Greenwald on the future of the US economy (But this could easily apply to Europe’s economy as well)

http://www.youtube.com/watch?v=9NfBVmSz0MI

The rich world should prepare to become poorer…

In an earlier article on this blog, I mentioned ageing is another ticking time bomb under economic recovery in Europe.

Yesterday the Economist has explained quite clearly why this is. Unfortunately they merely mention US data and leave up to imagination how the time bomb could explode, or better yet how it would look when rich world economies implode.

I will make an attempt to illustrate the consequences of reversion. But please remember:
– I am not clairvoyant
– the future could look much different
– no, my name is not Roubini
– and all the facts, data and graphs used are borrowed from the economist.com or other sources.

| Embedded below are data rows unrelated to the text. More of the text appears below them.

1. VRhGa (P63/mmc): r2SCAN nearest-neighbour bond length d(Rh–Ga) 2.51 Å, distance between nearest vanadium atoms 2.53 Å
2. C₁₀H₈ClN₃O₂Zn (No. 2): r2SCAN+rVV10 elastic constant C44 8.5 GPa, elastic constant C55 7.2 GPa, elastic constant C66 3.9 GPa, elastic constant C14 0.2 GPa, elastic constant C15 0.2 GPa, elastic constant C16 -0.2 GPa
3. Ir2Zn11 (I-43m): r2SCAN position of the reflectivity dip 520 nm, reflectance at the dip minimum 49 %
4. BaGa₂GeSe₆ (No. 1): r2SCAN+rVV10 B0 34 GPa
5. C20H10N4O2 (P-1): r2SCAN + SOC valence-band spin splitting 0.00 meV, spin-splitting coefficient αVB 0.00 eV Å, SOC-induced conduction-band spin splitting 0.00 meV, spin-splitting parameter α of the conduction band 0.00 eV Å
6. Rh₄Pt₄In (No. 139): r2SCAN occupation n_4d per Rh atom 8.2, EF-referenced center of mass of the occupied Rh 4d partial DOS -2.54 eV, occupation n_5d per Pt atom 8.9, EF-referenced center of mass of the occupied Pt 5d partial DOS -3.51 eV, occupation n_5s per In atom 1.0, EF-referenced center of mass of the occupied In 5s partial DOS -7.12 eV
7. Ba₂CaSb₂ (No. 14): r2SCAN+rVV10 elastic constant C44 11.3 GPa, elastic constant C55 10.0 GPa, elastic constant C66 14.9 GPa, elastic constant C15 0.2 GPa, elastic constant C25 -0.2 GPa, elastic constant C35 1.6 GPa
8. LiAc₂PdO₆ (No. 14): HSE06 calculated minimum direct band gap 0.61 eV
9. Ca₂LaPaBi₄ (No. 10): r2SCAN+rVV10 hole eff. mass (7° from [101]) 0.22 m_0, hole effective mass along b 0.97 m_0, hole eff. mass (8° from [101̄]) 4.9 m_0
10. Mn₅B₆ (No. 65): r2SCAN reflectivity at 450 nm 48 %, reflectivity at 550 nm 51 %, reflectivity at 633 nm 53 %, reflectivity at 650 nm 53 %
11. TiVInC (No. 187): r2SCAN occupation n_5p per In atom 2.3, EF-referenced center of mass of the occupied In 5p partial DOS -3.29 eV, occupation n_2p per C atom 3.3, EF-referenced center of mass of the occupied C 2p partial DOS -4.07 eV
12. Pd₂Zn (No. 164): r2SCAN imaginary part of the dielectric constant due to interband transitions at 0.5 eV 36, imaginary part of the dielectric constant due to interband transitions at 0.75 eV 54, imaginary part of the dielectric constant due to interband transitions at 1 eV 51, imaginary part of the dielectric constant due to interband transitions at 1.25 eV 39, imaginary part of the dielectric constant due to interband transitions at 1.5 eV 25, imaginary part of the dielectric constant due to interband transitions at 2 eV 17
13. TiTa₆Mo₅ (No. 65): r2SCAN density of states at the Fermi level with spin-orbit coupling 0.89 per eV per atom
14. SrPbMo₂O₈ (No. 119): r2SCAN in-plane (ab) hole effective mass 3.8 m_0, m*h,∥c 1.1 m_0
15. Li₂Ti₂RhIrGa₂ (No. 115): r2SCAN reflectivity at 450 nm 54 %, reflectivity at 550 nm 56 %, reflectivity at 633 nm 55 %, reflectivity at 650 nm 55 %
16. Ca2Au9Bi (R-3m): r2SCAN plasma energy ħω_p 3.78 eV, root-mean-square Fermi velocity 6.80 ×10⁵ m/s, λ × ρ0 24.4 ×10⁻¹⁶ Ω m², minimum unscreened plasma frequency 3.35 eV, largest intraband plasma frequency 4.52 eV, ρ × λ (best axis) 18.0 ×10⁻¹⁶ Ω m²
17. CoTi₂O₅ (No. 63): r2SCAN+U electric field gradient Vzz at Co 4.96 ×10²¹ V/m², EFG asymmetry (Co) 0.69, abs(CQ) for Co 50.4 MHz, highest ν_NQR(Co) 10.2 MHz, electric field gradient Vzz at Ti 1.81 ×10²¹ V/m², EFG asymmetry (Ti) 0.60
18. Zr₄MnN₂ (No. 63): r2SCAN cell volume per atom 16 Å³ per atom
19. NbRh₅Pt₆ (No. 71): r2SCAN D(EF) 1.23 per eV per atom
20. CaGe3 (R-3m): r2SCAN formation energy per atom -0.2 eV/atom
21. Sr₄ZnIn₂ (No. 166): r2SCAN ρ × λ (worst axis) 42.5 ×10⁻¹⁶ Ω m², spin polarization P of the electric current -16 %
22. Bi₂AlSe₂BrCl₄ (No. 2): r2SCAN+rVV10 electric field gradient Vzz at Al 0.93 ×10²¹ V/m², EFG asymmetry (Al) 0.60, abs(CQ) for Al 3.31 MHz, highest ν_NQR(Al) 0.936 MHz
23. MgRh₂Pt (No. 74): r2SCAN imaginary part of the dielectric constant due to interband transitions at 3 eV 10, imaginary part of the dielectric constant due to interband transitions at 5 eV 5.8
24. YMg6Ti (P4/mmm): r2SCAN ρ × λ (worst axis) 37.0 ×10⁻¹⁶ Ω m²
25. Yb₃Co₂H₁₂ (No. 164): HSE06 calculated Eg 1.3 eV
26. TlOF (No. 62): r2SCAN effective electron mass in the a direction 0.28 m_0, effective electron mass in the c direction 0.31 m_0, electron effective mass along b 0.38 m_0
27. Au₅InSb (No. 123): r2SCAN nearest-neighbour bond length d(Au–Sb) 2.89 Å, nearest-neighbour bond length d(Au–In) 2.93 Å
28. Na₃PtIn₃O₈ (No. 166): r2SCAN nearest-neighbour bond length d(Pt–O) 2.04 Å, nearest-neighbour bond length d(In–O) 2.19 Å, nearest-neighbour bond length d(Na–O) 2.42 Å
29. PbC2O4 (P-1): r2SCAN+rVV10 average Bader volume of Pb 22.2 Å3, average Bader volume of C 4.6 Å3, average Bader volume of O 14.5 Å3
30. Ca₂Gd₂NiMnO₈ (No. 8): r2SCAN+U energy above hull (E_hull) 44 meV atom⁻¹, ρ_calc 6.25 g cm⁻³
31. Ti₄Rh₅In (No. 123): r2SCAN B0 187 GPa
32. ScVRh₂Sb₂ (No. 31): r2SCAN average Bader volume of Sc 11.1 Å3, average Bader volume of V 11.6 Å3, average Bader volume of Rh 21.5 Å3, average Bader volume of Sb 25.0 Å3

Baby-Boomers, a bubble deflating

Back to the issue at hand. The baby-boom generation has profited and is still profiting from the demographic dividend. As household and per capita income rose and spending per household decreased, more households were able to save up, invest in pension assets, purchase houses, companies and could stay debt free. Just think: income – spending = saving, and it will make more sense.

Less spending

Rising numbers of working age (and more work), making more hours and with women entering the labor force all led to higher household incomes. At the same time people had less children, so less household spending lead to more capital to save and invest.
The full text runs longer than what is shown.